Five Ehime Maru victims honored at service

 •  Special report: Collision at Sea

By Tanya Bricking
Advertiser Staff Writer

Families of Ehime Maru victims, escorted by a police motorcade that shut down part of the Pali Highway during morning rush hour, received the welcome of Hawai'i's Buddhist community yesterday during cremation services for five victims of the Feb. 9 shipwreck.

The remains of fisheries teacher Jun Nakata were the latest to be identified.
Yesterday's private cremation service followed a memorial the night before, during which 13 local priests, Japanese officials and Navy officers joined with victims' families in a ritual of burning incense before five caskets draped with white chrysanthemums.
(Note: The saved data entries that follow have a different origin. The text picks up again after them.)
cubic Cr2CuO4, neutral copper antisite on the chromium site, 28-atom cell; r2SCAN (remark: doubtful); mean outward relaxation of the nearest neighbours around the defect 0.077 Å; maximum host-atom displacement 0.104 Å
AlGaAsSb in No. 25, (100) surface, 6.3 Å film; PBEsol; theoretical energy band gap 0.00 eV
HfSc2Mg in No. 123, neutral vacant scandium site, 48-atom cell, from the pure elements; optB88-vdW (remark: doubtful: it includes the strain energy of another functional's geometry); ΔE_f 1.84 eV
KNi2Sb2P2 in Immm, (100) surface, 9.4 Å film; r2SCAN; E_surf 0.85 J/m^2
Sr2GeSe4 in No. 40, iodine-on-selenium substitution (3-fold site), 1 in 16; PET-OMat-S (machine-learned potential); substitution energy 0.27 eV
Zn2SrF6 in No. 162, (11-20) surface, 8.0 Å film; HSE06; ionization potential 9.34 eV
InSiTe3 in No. 162, gold-on-tellurium substitution, 1 in 18; LDA; theoretical electronic gap between occupied and empty levels 0.000 eV
stannite Cu2CdSnS4 in I-42m, Pd substituting for Cu, 1 in 8; HSE12s (remark: doubtful); cell spin magnetic moment 1 μB; maximum local spin moment 0.509 μB
Zr2Nb2BiSb in Cmcm; r2SCAN; mean atomic volume 21.8 Å³/atom
B2 CoFe in Pm-3m, neutral Fe-on-Co antisite, 32-atom cell; PBEsol; DOS near E_F (about ±0.4 eV) 0.843 states/eV per atom; electron spin polarization in an energy window around E_F -62.07 %; cell spin magnetic moment 71.59 μB; maximum local spin moment 2.701 μB
Au2Co4Mn2N in No. 139; PBEsol; total magnetic moment per atom 1.16 μB/atom
β-MoGe2; rVV10; DOS near E_F (about ±0.4 eV) 0.252 states/eV per atom
Zr3S5Se in No. 1, bromine-on-selenium substitution, 1 in 4; r2SCAN+D3(BJ) (remark: doubtful); substitution energy -0.44 eV
ZnCuBa4 in No. 123, (110) surface, 11.3 Å film; mBEEF; work function φ 2.43 eV
YK3B2O6 in No. 58; HSE06; theoretical largest gap near E_F 4.790 eV; theoretical electronic gap between occupied and empty levels 4.790 eV
Ga2AgSc8 in No. 12; PBEsol; compression modulus 67 GPa
Co16Al15W in Fm-3m; PBEsol; DOS near E_F (about ±0.4 eV) 0.595 states/eV per atom; electron spin polarization in an energy window around E_F 16.06 %; maximum local spin moment 0.231 μB
RhNi in I41/amd, (100) surface, 7.2 Å film; HSEsol (remark: doubtful: the cells may be in different spin or electronic states, so their differences needn't come from the stated change); work function φ 5.24 eV
Cu2Mg in No. 194, (10-10) surface, 4.3 Å film; r2SCAN+D3(BJ)-ATM; work function φ 3.75 eV
Ag5Pd4 in No. 12, copper-on-palladium substitution (next to 8 Ag and 4 Pd), 1 in 16; HSE06 (remark: doubtful: it includes the strain energy of another functional's geometry); substitution energy 0.16 eV
MnPt7Si2 in I4/mmm, (100) surface, 5.9 Å film; HSE12s (remark: not the ground state); DOS near E_F (about ±0.2 eV) 0.328 states/eV per atom; electron spin polarization in an energy window around E_F -4.44 %; maximum local spin moment 4.625 μB
ZnCuBa2 in No. 194, (10-10) surface, 7.7 Å film; HSE06; theoretical energy band gap 0.00 eV
CuPdBaSb2 in No. 129; PBEsol; mean atomic volume 23.3 Å³/atom
Au5Sc in No. 12, (010) surface, 6.1 Å film; PBEsol; mean nearest-neighbor separation 2.828 Å; distance between the top and bottom atomic planes of the slab 4.010 Å; min. internuclear distance 2.809 Å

Mourners paid respects to 17-year-old students Katsuya Nomoto and Toshiya Sakashima as well as 47-year-old chief engineer Toshimichi Furuya, 49-year-old crewman Hiroshi Nishida and 60-year-old chief radio officer Hirotaka Segawa, who died eight months ago when the submarine USS Greeneville rammed their ship during a surfacing drill.

Nine aboard the Ehime Maru died.

Yesterday Navy divers found and recovered the eighth body. Six bodies have been identified so far.

Families of teachers Hiroshi Makizawa, 37, Jun Nakata, 33, and 17-year-old students Yusuke Terata and Takeshi Mizuguchi attended the service, unable to participate in funeral customs for their own loved ones.

While the Nakatas learned yesterday that Jun Nakata's body was the latest to be identified, the three other families are awaiting the identity of the two other bodies.

Terata's parents already have been told their son is presumed to have been swept out to sea, but divers are continuing to search the ship in the Navy's $60 million recovery effort.

Although grateful to have her husband's body returned, life is forever changed for families such as Naoko Nakata, who has moved away from the harbor town of Uwajima, Japan. Her husband, a teacher on his fifth trip to sea with Uwajima Fisheries High School, left behind a 5-year-old son and a daughter, now 17 months old and too young to remember him.